Each day, I’ve shared unit plans, mini-lesson ideas, mentor text ideas, and professional resources worth contemplating.
I’ve also started conversations about equity.
Join us if you haven’t, and let me know how I can help you settle in when you do! We’ll be talking about personal and fictional narratives from now until October 1st, and the posts that I share each Sunday will speak to these same topics, too. Interested in digging through my archives? Just use the search bar on the right or search posts by topic at the top of the page. You’ll find a bunch about narrative writing and quite a few other things there. I’ve been doing this for a while, so be gentle kind readers. Some of my first posts, which are over ten years old now, are the stuff of cautionary tales. “Here’s what not to do,” I tell new bloggers whenever I’m asked to share a bit of advice. And then I share a link to something I published here ten years ago.
It’s funny how, all of these years later, I still approach the same people in my network when I’m seeking advice and feedback myself. I’ve grown that circle of critical friends quite a bit, but those at the center are the same smart and savvy and sensitive people that I’ve trusted all along.

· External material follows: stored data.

First-principles data

PET-MAD, on structures that it relaxed and DFT didn't run on MgFeIr2 (Fm-3m, no. 225), (1 1 0) facet (remark: on (110), next to Fe and Ir) finished: activation energy for dissociative chemisorption of N2(g) (ML potential energies and geometries) = 0.86 eV, activation energy for N2* dissociation (ML potential energies and geometries) = 1.55 eV, transition-state energy for N2 dissociation (MLIP energies and geometries) = 0.86 eV
r²SCAN+rVV10 run on cadmium hydroxyfluoride (Pnma, no. 62), (0 1 0) facet, atoms: as cut, against: Si finished: semilocal IP = 7.05 eV, semilocal EA = 4.56 eV
r2SCAN run on Ta3W (Immm, no. 71) finished: bulk modulus K = 227 GPa
r²SCAN+rVV10 run on magnesium antimonate (P4_2/mnm, no. 136) finished: bulk modulus K = 192 GPa
r2SCAN run on Zr3Si4SbSe (Amm2, no. 38) finished: modulus of rigidity (G) = 90 GPa, tensile modulus = 216 GPa
r²SCAN+rVV10 run on KSr4Ti2Ta6Ru16Sn8 (I4mm, no. 107) finished: ΔH_f = -0.49 eV atom⁻¹
r²SCAN, harmonic run on Sr4H2O3 (R-3m, no. 166) finished: r2SCAN frequency of the lowest optical mode at Γ (negative values denote imaginary frequencies) = 69 cm⁻¹, ω_max(Γ) (r2SCAN, no LO-TO splitting) = 1071 cm⁻¹, r2SCAN minimum phonon frequency ω_min over cell-doubling modes (< 0 if imaginary) = 32 cm⁻¹, softest unstable phonon frequency calculated with the r2SCAN functional (negative, or 0 if there is none) = 0 cm⁻¹, highest lattice vibrational frequency from the r2SCAN meta-GGA = 1120 cm⁻¹, mode-averaged phonon frequency ω_avg from the r2SCAN meta-GGA = 355 cm⁻¹
HSE06 run on Bi2TeO6 (Aea2, no. 41) finished: mean atomic volume = 13.5 Å³/atom
r2SCAN run on Sc6Zr2C7 (Fm-3m, no. 225) finished: modulus of rigidity (G) = 103 GPa, tensile modulus = 253 GPa
r2SCAN run on potassium thorium phosphate (R-3c, no. 167) finished: D_calc = 4.13 g/cm3, decomposition energy (negative if stable) = 53 meV atom⁻¹, atomisation energy per atom = 6.25 eV atom⁻¹ [measured: KTh2(PO4)3 (monoclinic, Cc): density 5.451 g/cm³ (X-ray diffraction)]
r²SCAN+rVV10, with faces that a learned potential relaxed and DFT didn't run on Bi3Ga5O12 (Ia-3d, no. 230) finished: formation energy of a 5 nm nanoparticle from MLIP-relaxed slabs (no DFT relaxation) = -1.731 eV atom⁻¹
r2SCAN run on In17RuMo2SbO36 (P1, no. 1) finished: mean atomic volume = 12.2 Å³/atom
r2SCAN run on Al5O8 (P6_3mc, no. 186) finished: mean atomic volume = 9.1 Å³/atom
r2SCAN run on La3SbN2 (Cmcm, no. 63) finished: mean atomic volume = 25.5 Å³/atom
r2SCAN run on TiTa8N (P4/nmm, no. 129) finished: net magnetization = 0.00 μB per atom
r2SCAN run on SrMnSiO5 (C2/c) finished: maximum atomic magnetic moment μ_max = 2.33 μB, spontaneous magnetization = 0.00 T, energy by which FM order is favored over the best competing order = -58 meV per magnetic atom
r2SCAN run on CaZnS2 (Pna2_1, no. 33), (0 1 0) facet finished: γ_surf = 0.45 J/m^2
r2SCAN run on CaSc4InN3 (Cmcm, no. 63) finished: D_calc = 4.19 g/cm3, decomposition energy (negative if stable) = 104 meV atom⁻¹, atomisation energy per atom = 5.42 eV atom⁻¹, DOS at the Fermi level = 0.25 per eV per atom
r2SCAN run on Li2PdAl (P4_2/mmc, no. 131), (1 1 2) facet finished: γ_surf = 1.02 J/m^2
r2SCAN run on Hf2NbC2 (C2/c, no. 15) finished: bulk modulus K = 196 GPa
r²SCAN+rVV10 run on MoSi7Se8S8 (P1) (remark: the magnetic order is undecided) finished: net magnetization = 0.08 μB per atom
r2SCAN run on LuNi (Cmcm, no. 63) finished: ΔH_f = -0.44 eV atom⁻¹ [measured: LuNi (phase not stated): formation enthalpy -95 kJ/mol, or -0.49 eV/atom (298 K, high temperature calorimetry)]
r2SCAN run on Ta2MnSi6 (Immm, no. 71) finished: bulk modulus K = 170 GPa
r2SCAN run on zinc cyanamide (I-4m2, no. 119), (1 0 0) facet finished: γ_surf = 0.54 J/m^2
HSE06 run on RbCuZrSeS2 (Cmcm) finished: ΔH_f = -1.39 eV atom⁻¹
r2SCAN run on Ti2MnFe (Fm-3m, no. 225), NM calculation finished: bulk modulus K = 200 GPa
r2SCAN run on Gd7Rh17 (P-43m, no. 215) finished: mean atomic volume = 17.5 Å³/atom
r2SCAN run on pyrochlore Gd2Mo2O7 (remark: the magnetic order is undecided) finished: maximum atomic magnetic moment μ_max = 6.85 μB, spontaneous magnetization = 1.51 T, energy by which FM order is favored over the best competing order = 0.0 meV per magnetic atom [measured: ordered moment 5.7 μB (pyrochlore, for Gd, saturation value, neutron diffraction), saturation moment per atom 1.436 μB (cubic pyrochlore, powder, 2.5 K, magnetisation)]
r2SCAN run on La3InO6 (Cmc2_1, no. 36) finished: net magnetization = 0.00 μB per atom
r2SCAN run on RbY20Ge18Te2 (Cmmm, no. 65) finished: ΔH_f = -1.01 eV atom⁻¹
r2SCAN run on AgFeSe2 (Ibam, no. 72) finished: D_calc = 5.67 g/cm3, decomposition energy (negative if stable) = -33 meV atom⁻¹, atomisation energy per atom = 3.47 eV atom⁻¹
r²SCAN+rVV10, averaged at 300 K run on Sn(SO4)F2 (P21/c) finished: average effective mass of holes = 7.34 m_e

compound, space group, case, theory, remark, result
AlBNP, Pmm2, -, DFT-PBEsol, -, density of states within about 0.4 eV of the Fermi energy 0.178 states/eV per atom
CoO₅Zn₄, Immm, -, DFT (LDA), doubtful, density of states within about 0.4 eV of the Fermi energy 0.344 states/eV per atom; spin polarization P close to the Fermi level -90.04 %
Hf₂IrSi₄Ti, Pm, -, vdW-DF2, -, density of states within about 0.4 eV of the Fermi energy 0.476 states/eV per atom
hexagonal CW, -, "tantalum on the tungsten site, 1/18 substitution", DFT-PBEsol, -, density of states within about 0.4 eV of the Fermi energy 0.192 states/eV per atom
NiSeTe, P3m1, -, optB88-vdW, -, density of states within about 0.4 eV of the Fermi energy 0.473 states/eV per atom
ordered Sn₀.₅Ge₀.₂₅Si₀.₂₅, R3m, -, SCAN, -, density of states within about 0.4 eV of the Fermi energy 0.181 states/eV per atom
Hf3Cu4Ge2, P-62m, "neutral Hf vacancy, 27-atom cell", DFT (LDA), -, density of states within about 0.4 eV of the Fermi energy 0.413 states/eV per atom
ordered Ta₀.₅Nb₀.₅N, Pmc2₁, "titanium on the tantalum site, 25% Ti doping", LAK, -, density of states within about 0.4 eV of the Fermi energy 0.323 states/eV per atom
CoTe, P63/mmc, "Fe substituting for Co, 25% Fe", AM05, "doubtful: the average over energy may be far from the value at the Fermi level itself, and can even change the other way", density of states within about 0.4 eV of the Fermi energy 0.909 states/eV per atom
hexagonal close-packed Ti, -, "substitutional vanadium dopant, 1/36 substitution", DFT-PBEsol, -, density of states within about 0.4 eV of the Fermi energy 1.241 states/eV per atom
BF₄InTe, F4̄3m, "bromine on the tellurium site, 1/4 substitution", DFT-PBE, "doubtful: the average over energy may be far from the value at the Fermi level itself, and can even change the other way", density of states within about 0.4 eV of the Fermi energy 0.138 states/eV per atom
NbSe₂, -, 2D sheet, DFT-r2SCAN, doubtful, density of states within about 0.4 eV of the Fermi energy 0.689 states/eV per atom
Ta2CuS4, P3m1, -, PBE+D3(BJ), doubtful, density of states within about 0.4 eV of the Fermi energy 0.341 states/eV per atom
ordered Hf₀.₂₅Zr₀.₂₅Ti₀.₅Se₂, P2/m, "phosphorus on the selenium site (site 3 of 4), 1/16 substitution", DFT (LDA), -, density of states within about 0.4 eV of the Fermi energy 0.303 states/eV per atom
P₂Zr, Pnma, "niobium on the zirconium site, 1/8 substitution", TPSS, -, density of states within about 0.4 eV of the Fermi energy 0.233 states/eV per atom
CoRh, P6̄m2, -, DFT-PBEsol, -, density of states within about 0.4 eV of the Fermi energy 1.232 states/eV per atom; spin polarization P close to the Fermi level -6.60 %; largest single-site spin moment (m_max) 1.880 μ_B
AlMgMo₄, C2/m, -, r²SCAN+rVV10, -, density of states within about 0.4 eV of the Fermi energy 0.702 states/eV per atom
YbScSi2, Amm2, under +0.75% of biaxial strain in the (100) plane (on the ordered crystal's own axes), DFT-PBEsol, -, density of states within about 0.4 eV of the Fermi energy 1.486 states/eV per atom
C15 Rh₂Y, -, -, LAK, -, density of states within about 0.4 eV of the Fermi energy 0.638 states/eV per atom
ordered Hf₀.₁₂₅Zr₀.₈₇₅N, C2/m, "neutral vacant zirconium site (site 1 of 4), cell size N_atoms = 32", DFT-PBE, -, density of states within about 0.4 eV of the Fermi energy 0.278 states/eV per atom
GeNa₆Se, P6̄m2, "neutral vacant sodium site (9-fold site), cell size N_atoms = 24", DFT-PBEsol, -, density of states within about 0.4 eV of the Fermi energy 0.304 states/eV per atom
NbS₇SeW₃, Pm, "neutral vacant sulfur site (site 7 of 7), cell size N_atoms = 24", optB88-vdW, -, density of states within about 0.4 eV of the Fermi energy 0.212 states/eV per atom
B₅GaN₅P, P3m1, "neutral vacant nitrogen site (site 1 of 5), cell size N_atoms = 48", r²SCAN+rVV10, -, density of states within about 0.4 eV of the Fermi energy 0.045 states/eV per atom
Ga2BiSb, P4mm, -, DFT-PBE, -, density of states within about 0.4 eV of the Fermi energy 0.359 states/eV per atom; GaBi–GaSb mixing energy (P4/nmm endmembers as reference) 1.523 meV/atom
TaSn3Se8, -, sheet, DFT-r2SCAN, -, density of states within about 0.4 eV of the Fermi energy 0.250 states/eV per atom
Nb₂O₈TaTi, Pm, -, DFT-r2SCAN, -, density of states within about 0.4 eV of the Fermi energy 0.482 states/eV per atom
Ba₂FeMnO₆, P4/mmm, "fluorine on the oxygen site (next to 2 Mn), 8.33% F doping", DFT-PBE, -, density of states within about 0.4 eV of the Fermi energy 0.276 states/eV per atom; spin polarization P close to the Fermi level 29.22 %; M_tot per cell 14.46 μ_B; largest single-site spin moment (m_max) 3.092 μ_B
Fe3Pt3Sb2As, P-6, -, DFT-PBEsol, -, density of states within about 0.4 eV of the Fermi energy 1.087 states/eV per atom; spin polarization P close to the Fermi level -59.29 %; largest single-site spin moment (m_max) 2.603 μ_B
AgAlTe2, R-3m, "Sb substituting for Te, 1 in 14", PBEsol+D3(BJ), -, density of states within about 0.4 eV of the Fermi energy 0.376 states/eV per atom
CGe₃Si₄, Amm2, "neutral carbon-on-silicon antisite defect (next to 2 C), cell size N_atoms = 32", GFN1-xTB (tight binding), -, density of states within about 0.4 eV of the Fermi energy 0.350 states/eV per atom
Hf₅N₅O₂, C2/m, "vanadium on the hafnium site (next to 4 N and 2 O), 1/15 substitution", DFT-PBE, -, density of states within about 0.4 eV of the Fermi energy 0.144 states/eV per atom; spin polarization P close to the Fermi level 35.99 %; M_tot per cell 1.772 μ_B
PdTeSe, P3m1, "I substituting for Se, 1 in 9", vdW-DF-cx, -, density of states within about 0.4 eV of the Fermi energy 0.451 states/eV per atom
PBEsol+D3(BJ) run on orthorhombic Br4Li2Mg (space group Cmmm), magnesium-site gold, site fraction 1/8 finished: total spin moment per cell = 1 μ_B, maximum spin magnetic moment on a single atom = 0.351 μ_B
DFT (LDA) run on hexagonal AlHPRb (space group P6_3mc), phosphorus-site arsenic, site fraction 1/18 (remark: doubtful: it includes the strain energy of another functional's geometry) finished: substitution energy E_sub = 0.11 eV
DFT-r2SCAN run on hexagonal MnMoP2(11-20) slab (space group P6_3/mmc), film thickness 4.8 Å (remark: doubtful) finished: surface energy per unit area = 1.86 J/m^2
DFT-r2SCAN run on orthorhombic MgS4Ta2 (space group Pnnm) finished: cell volume per atom = 17.9 A^3/atom
DFT-HSE06 run on hexagonal C2SeTeZr4(11-20) slab (space group P-6m2), film thickness 5.2 Å finished: calculated energy gap = 0.00 eV
DFT-r2SCAN run on tetragonal Mg3Rh4V(110) slab (space group P4/mmm), film thickness 8.6 Å finished: D(E) averaged from about 0.2 eV below to about 0.2 eV above EF = 0.594 states/eV per atom, degree of spin polarisation around EF = -0.10 %, maximum spin magnetic moment on a single atom = 1.426 μ_B
DFT-PBEsol run on famatinite-type Cu3SbSe4, antimony-site cobalt, site fraction 1/4 finished: D(E) averaged from about 0.4 eV below to about 0.4 eV above EF = 0.472 states/eV per atom, degree of spin polarisation around EF = -0.63 %, total spin moment per cell = 0.909 μ_B, maximum spin magnetic moment on a single atom = 0.927 μ_B
MN12-SX run on rhombohedral N7Sc4Y3 (space group R-3m), neutral vacant scandium site (site 2 of 2), simulation box of 42 atoms (remark: doubtful: the moment doesn't fit the electron count, so bands are partly filled on this k-mesh) finished: calculated HOMO-LUMO energy gap ΔEHL = 0.000 eV, total spin moment per cell = 2.5 μ_B, maximum spin magnetic moment on a single atom = 0.571 μ_B
DFT-r2SCAN run on tetragonal AuPd3Zn4 (space group P4/mmm), gold-site mercury, site fraction 1/4 finished: lattice parameter a = 2.938 Å, unit-cell parameter c = 13.45 Å, mean distance between the dopant and its 12 nearest neighbours = 2.873 Å, volumetric strain based on volume per atom = 0.959 %
RS-DDH run on cubic AlF6Fr2Tl (space group Fm-3m) finished: calculated widest DOS gap near the Fermi level EF = 8.372 eV, calculated HOMO-LUMO energy gap ΔEHL = 8.372 eV
DFT-PBEsol run on tetragonal SbSn4Sr3 (space group I4/mcm), neutral vacant strontium site (11-fold site), relative to the pure elements, supercell of 32 atoms finished: defect formation energy = 3.11 eV
DFT-PBEsol run on Ag5Al (space group Cmmm), (010) surface, 12.1 Å film finished: surface energy per unit area = 1.12 J/m^2
DFT-HSE06 run on BaBi2 (space group I41/amd) finished: B0 = 39 GPa
revTPSS run on monoclinic Pd2SrY (space group Pm) finished: D(E) averaged from about 0.4 eV below to about 0.4 eV above EF = 0.541 states/eV per atom
DFT-PBEsol run on Heusler NbCo2Al (space group Fm-3m), (110) surface, 8.3 Å film finished: work function Φ = 4.53 eV
HISS run on monoclinic AlAsGa3N3 (space group Cm), aluminum-site cadmium (site 1 of 2), site fraction 1/4 finished: D(E) averaged from about 0.4 eV below to about 0.4 eV above EF = 0.041 states/eV per atom
r2SCAN+rVV10 run on triclinic AsNiO2 (space group P1) (remark: not the ground state) finished: maximum spin magnetic moment on a single atom = 1.621 μ_B
N12 run on Ti2GaN (space group P63/mmc), (10-10) surface, 12.9 Å film (remark: doubtful: it includes the strain energy of another functional's geometry) finished: surface energy per unit area = 2.69 J/m^2
DFT-PBEsol run on monoclinic As3K3MgO12Zn2 (space group C2) (remark: doubtful) finished: directionally averaged hole effective mass (harmonic mean) = 6.501 m0
HSE12s run on Pd8Au2Te (space group C2/m), (100) surface, 20.6 Å film finished: D(E) averaged from about 0.2 eV below to about 0.2 eV above EF = 0.422 states/eV per atom
DFT-r2SCAN run on monoclinic ordered Ta1.25Nb0.75C (space group Cm), niobium-site tungsten (site 1 of 3), 11.1% W-doped finished: lattice parameter a = 11.26 Å, b lattice parameter = 3.115 Å, unit-cell parameter c = 10.79 Å, mean distance between the dopant and its 3 nearest neighbours = 2.141 Å, volumetric strain based on volume per atom = -0.553 %
DFT-HSE06 run on tetragonal AgAuLa4Li2O4Se4 (space group I-42m) finished: crystal density = 6.715 g/cm³, mean nearest-neighbor separation = 2.519 Å, lattice parameter a = 5.807 Å, unit-cell parameter c = 18.39 Å, average bond length from Ag to its 8 closest atoms = 2.784 Å, average bond length from Au to its 8 closest atoms = 2.782 Å
optPBE-vdW run on trigonal Pb6STe5(10-10) slab (space group P-3m1), film thickness 3.9 Å finished: E_vac − E_CBM = 4.24 eV
DFT-HSE06 run on tetragonal Au2BaBiIn(100) slab (space group I-4m2), film thickness 9.4 Å finished: calculated energy gap = 0.00 eV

Simulation summary

molybdite (MoO$_3$), +0.8% biaxial strain in the (100) plane by HSE06 → calculated min. direct gap 4.272 eV; vs experiment: MoO3 (orthorhombic alpha-MoO3, Pnma): smallest direct gap = 3.2 eV (nanostructure, diffuse reflectance spectroscopy)
HfVO4 (C2/m), +2.4% biaxial strain in the (001) plane by MS2 → total magnetic moment per atom 0.17 μB/atom
Pb2MgSnTe4 (R3m) by AM05 (remark: doubtful: it includes the strain energy of another functional's geometry) → E$_f$ -0.46 eV atom⁻¹
orthorhombic CClF$_3$ (Cmc2$_1$) by DD-r²SCANH → calculated bandgap energy 12.35 eV
monoclinic FeCo$_4$Ni$_2$Pd (Pm) by EAM (force field) → lowest optical phonon frequency at Γ (imaginary shown as negative) 72.08 cm^-1
tetragonal NbAu$_6$Zn (P4/mmm) by r²SCAN → near-Fermi-level density of states (DOS, window half-width ≈ 0.2 eV) 0.430 states/eV per atom
monoclinic Mg$_2$Cd$_2$HgTe$_5$ (Cm), +1% biaxial strain in the (001) plane by PET-MAD-S 1.6 (machine-learned potential) → strain energy 0.907 meV per atom, mean in-plane stress (negative in compression) 0.413 GPa
Sc4SeTe2 (R-3m) by SevenNet-0 (machine-learned potential) → E$_f$ -1.09 eV atom⁻¹
calcite-type FeBO3 (R-3c), +1% uniaxial strain along [0001] by r²SCAN+rVV10 → total magnetic moment per atom 0.00 μB/atom
Hf2ZrO (Cc), -0.5% biaxial strain in the (001) plane by HISS → calculated bandgap energy 0.00 eV
InAlBAs3 (Pm), Pm order with 56% unlike pairs by r²SCAN → mass per unit volume 4.907 g/cc, mean distance to the closest neighbouring atom 2.267 Å
trigonal InS (P-3m1) by r²SCAN+D3(BJ) → single-crystal elastic constant C33 30.78 GPa, single-crystal elastic constant C44 10.81 GPa, VRH Poisson's ratio 0.259
trigonal Hf$_3$TiC$_2$S$_2$ (P3m1) by TASK → calculated bandgap energy 0.00 eV
tetragonal MoPd$_7$ (I4/mmm), -0.75% biaxial strain in the (100) plane by MEAM (force field) → volume 14.7 Å^3/atom
cinnabar-type HgSe by LDA → lowest optical phonon frequency at Γ (imaginary shown as negative) 28.80 cm^-1
tetragonal Li$_3$Hg$_2$In$_3$Se$_8$ (P-4) by PBEsol → lowest optical phonon frequency at Γ (imaginary shown as negative) 21.11 cm^-1
MnGa2Se4 (I-4), +1% uniaxial strain along [001], other dimensions held by HSE06 → largest on-site spin moment 4.497 μ_B, median photon energy hν for optical transitions 6.334 eV, strain energy 0.515 meV per atom, uniaxial normal stress (compression negative) 0.556 GPa; vs experiment: unstrained MnGa2Se4 (I-4): ordered moment = 4.8 μB (for Mn, neutron powder diffraction at 4.2 and 3 K)
tetragonal Cu$_2$ZnGaTe$_4$ (I-4), +0.5% uniaxial strain along [100] by HSEsol → calculated bandgap energy 0.00 eV
SrPbTe2 (P4/mmm) by B3PW91 → calculated bandgap energy 2.00 eV
CTe2 (Pbcn) by PET-OMat-S+D3(BJ) (machine-learned potential) (remark: without LO-TO splitting) → highest phonon wavenumber at q = 0 (without LO–TO splitting) 1062 cm^-1
cubic Nb$_4$CuTe$_8$ (F-43m) by HSE06 → E$_f$ -0.47 eV atom⁻¹
La4Cd4SiGe3 (C2) by PET-MAD-S 1.6 (machine-learned potential) → lowest optical phonon frequency at Γ (imaginary shown as negative) 30.04 cm^-1
cubic Xe (Fm-3m), at 2 GPa by r²SCAN+D3(BJ) → volume 46.9 Å^3/atom
tetragonal ordered Cd$_{0.5}$Zn$_{0.5}$Se (P4/mmm) by PBEsol → a-axis length 3.874 Å, lattice constant c 5.476 Å, mass per unit volume 6.785 g/cc, mean distance to the closest neighbouring atom 2.738 Å
monoclinic Ag$_3$Ga$_2$BiSe$_6$ (C2/m) by r²SCAN → avg. NN distance at the Bi site (6 neighbors) 2.909 Å
rhombohedral Ag$_3$Ru$_4$ (R-3m), +2% biaxial strain in the (0001) plane by r²SCAN → volume 15.6 Å^3/atom
Hf3TiC3N (Amm2) by RPA@r²SCAN → E$_f$ -1.24 eV atom⁻¹
orthorhombic V$_6$Ni$_3$Pt (Amm2) by vdW-DF-cx → near-Fermi-level density of states (DOS, window half-width ≈ 0.2 eV) 0.986 states/eV per atom
tetragonal CdMnOS (P4/nmm) by r²SCAN (remark: not the ground state) → E$_f$ -1.22 eV atom⁻¹
hexagonal K$_2$Cd (P6/mmm), on the lattice of K2Ag by r²SCAN → mean distance to the closest neighbouring atom 3.530 Å, avg. NN distance at the Cd site (14 neighbors) 3.878 Å
triclinic C$_{32}$H$_{22}$CuN$_8$O$_4$S$_4$ (P1) by LDA+U → largest on-site spin moment 0.309 μ_B
Zr5WZn2 (I4/mmm) by r²SCAN → a-axis length 4.879 Å, lattice constant c 13.12 Å, mass per unit volume 8.194 g/cc, mean distance to the closest neighbouring atom 2.931 Å, shortest bond length from Zn to its first coordination sphere 2.924 Å, first-shell Zn bond distance (max.) 3.450 Å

I’ve been thinking about that quite a bit this week, because I’ll be
punishing I mean approaching them with that sort of a request again soon. I just finished a new book proposal, and I’m already wondering how it will sit with them. I’m also a tiny bit afraid to share it.
And this is a good reminder for my teacher self.
Writing, particularly at this time of year, is such a vulnerable thing to ask students to do. Even primary writers, who often jump at the invitation to create just about anything, often find themselves feeling a bit uncertain, unready, and over exposed at the beginning of a brand new year. How should we handle that?
Have you ever thought about how you want a writer to feel when they walk away from a conference with you?
Regardless of how old or experienced a writer is, I always want them to feel that I listened carefully, that I read their work closely, and that I asked the kind of questions that helped them understand themselves, their work, and their goals a bit better. I always wanted them to leave feeling as if they resolved their own problems, imagined their own possibilities, and contributed to my learning, too.
I want the writers that I support to leave our conferences knowing that they taught me something.
And that kind of changes everything.
Student led conferences can be daunting to plan for and even trickier to facilitate. I’ve learned that it takes time for everyone to grow into this process. Rubrics help. Not for evaluative purposes, but for the purposes of clarifying our vision, our goals, and what it might look like to get better at what we do.
I’ll share this one with you. If you use it, let me know what you think. This is the kind of rubric that a writer carries and pursues for years, not a lesson or a unit or single grade level.
And if you’re planning to host student-led conferences later this year (as most do), now is usually the time to begin preparing learners for those critical conversations. The writers’ notebook is a beautiful tool for facilitating this, too.
It’s not a big add or a heavy lift. Just drop a bit of reflective time into your session, and give kids a chance to capture their responses to questions like these. Even if they only have a few moments in every week to press pause and think about their writing lives and how their thinking, learning, and work are changing, it’s so helpful.
Then, when the time arrives for writers to prepare for their conference, they can review their reflections and (perhaps with your support), choose entries that reveal important things about their growth.